(Supplied text Opens)

The opinion of the court was delivered by: SPATT
This lawsuit arises from the claims of the plaintiffs, Tracey Losquadro, Joseph Cavalieri, Anthony Senia, Andrew Jeacoma, Michael DeSena and Joseph Riccardo (the "plaintiffs"), as members of the General Building Laborers' Local Union No. 66 (the "Union") and participants and beneficiaries of the General Building Laborers' Local Union No. 66 Training Fund (the "Training Fund" or "Fund,"), against the defendants FGH Realty Credit Corporation ("FGH"), the Union, Paul O'Brien, Eugene Messina, Gerald Losquadro and David Elabor as Trustees of the Training Fund, the General Building Laborers' Local Union No. 66 Building Corporation (the "Building Corporation"), and Michael LaBarbara, Jr., James Abbatiello, Sr. and Peter Vario, (the "Former Trustees") individually and as the former trustees of the Training Fund and former Officers and members of the Executive Board of the Union and of the Building Corporation's Board of Directors, pursuant to the Employee Retirement Income Security Act ("ERISA"), 29 U.S.C. §§ 1001 et seq., and related state law.

(Supplied text Closes)

## What this task involves
List the names of all the plaintiffs identified in the court opinion.

(Material shown Opens)

First-principles data

[DFT (r2SCAN)] Pd4BaSi12 (#204): cell volume per atom = 18 Å³/atom
[r2SCAN+rVV10] CdBi2F12 (#2): 2p orbital population per F atom (occupied states) = 5.6, mean energy of the filled fluorine 2p states measured from the valence band edge = -1.22 eV
[r2SCAN+rVV10] ordered La2Se2.5S0.5 (#71): energy separation between the two highest valence bands = 0.02 eV
[DFT (r2SCAN)] GaAu2BaSi (#129): compression modulus = 79 GPa
[DFT (r2SCAN)] W4Mo (I4/m): average net Bader charge per W atom = -0.03 e, average net Bader charge per Mo atom = 0.13 e
[DFT (r2SCAN)] Al2ZnZr3 (#123): elastic constant C11 = 132 GPa, elastic constant C12 = 101 GPa, elastic constant C13 = 91.3 GPa, elastic constant C33 = 142 GPa, elastic constant C44 = 92.2 GPa, elastic constant C66 = 35.9 GPa
[DFT (r2SCAN)] Sr7Ni (C2/c): elastic constant C46 = 0.7 GPa
[r2SCAN+U+rVV10] MnSr2Cl6 (#14): calculated band gap E_g = 4.4 eV
[r2SCAN + SOC] PdRb2Se16 (#117): valence-band spin splitting Δ_v = 0.00 meV, conduction-electron spin splitting = 0.00 meV
[hybrid DFT (HSE06)] Lu2Ti2O7 (C2/m): calculated min. direct gap = 5.60 eV, calculated band gap including spin-orbit coupling = 5.54 eV, calculated smallest same-k valence-to-conduction gap with SOC = 5.58 eV
[DFT (r2SCAN)] TiCuZn2 (F-43m): 3d orbital population per Ti atom (occupied states) = 3.4, normalized first moment of the occupied Ti 3d projected density of states about E_F = -2.06 eV, 3d orbital population per Cu atom (occupied states) = 9.7, normalized first moment of the occupied Cu 3d projected density of states about E_F = -3.76 eV, 3d orbital population per Zn atom (occupied states) = 9.9, normalized first moment of the occupied Zn 3d projected density of states about E_F = -7.87 eV
[r2SCAN+rVV10] EuCl3 (europium(III) chloride) (#11): elastic constant C44 = 27.8 GPa, elastic constant C55 = 15.2 GPa, elastic constant C66 = 28.1 GPa, elastic constant C15 = 0.2 GPa, elastic constant C25 = 1.7 GPa, elastic constant C35 = 1.5 GPa
[DFT (r2SCAN)] Ga4Ru3Co (#123): compression modulus = 207 GPa
[DFT (r2SCAN)] Pd3Ni8Fe (#6): electronic DOS at the Fermi energy = 0.92 per eV per atom
[r2SCAN+U] NaMgFeS3O12 (#148): average net Bader charge per Na atom = 0.91 e, average net Bader charge per Mg atom = 1.80 e, average net Bader charge per Fe atom = 2.09 e, average net Bader charge per S atom = 4.15 e, average net Bader charge per O atom = -1.44 e
[r2SCAN+rVV10] ZrK2I6 (#148): m* of holes parallel to the (001) plane = 1.9 m_e, m*_h,∥c = 0.50 m_e
[r2SCAN+U shifted to the HSE06 gap] Li4CoF6 (Cmcm): E_onset (direct absorption, α = 1/μm) = 5.64 eV, calculated onset–gap separation (E_onset − E_gap) = 0.33 eV, E_onset (direct absorption, α = 10/μm) = 8.31 eV, 589 nm absorption coefficient due to k-conserving transitions = 0.00 per μm, ideal PCE at 0.5 μm absorber thickness (direct transitions only) = 0.0 %
[DFT (r2SCAN)] Sn2Ru2La2N (#12): Fermi-level density of states g(E_F) in the presence of SOC = 0.50 per eV per atom
[hybrid DFT (HSE06)] PdFeOTe (#129): calculated band gap E_g = 0.0 eV
[r2SCAN+rVV10] Tl2Po3 (C2/c): nearest-neighbour spacing d(Po–Po) = 3.06 Å, shortest Tl–Po bond length = 3.49 Å
[DFT (r2SCAN)] YLiO2 (#62): calculated band gap E_g = 5.3 eV
[hybrid DFT (HSE06)] PdMoN4H12O4 (#141): calculated band gap E_g = 5.1 eV
[DFT (r2SCAN)] Ni2Hf4SbAs (#6): average net Bader charge per Hf atom = 1.48 e, average net Bader charge per Ni atom = -1.50 e, average net Bader charge per Sb atom = -1.36 e, average net Bader charge per As atom = -1.57 e
[DFT (r2SCAN)] IrCaGe2 (#71): spectral width of the indefinite-permittivity range = 0.00 eV, average imaginary part of the interband relative permittivity (800–2500 nm) = 28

(Material shown Closes)

## Answer to the exercise
Tracey Losquadro, Joseph Cavalieri, Anthony Senia, Andrew Jeacoma, Michael DeSena and Joseph Riccardo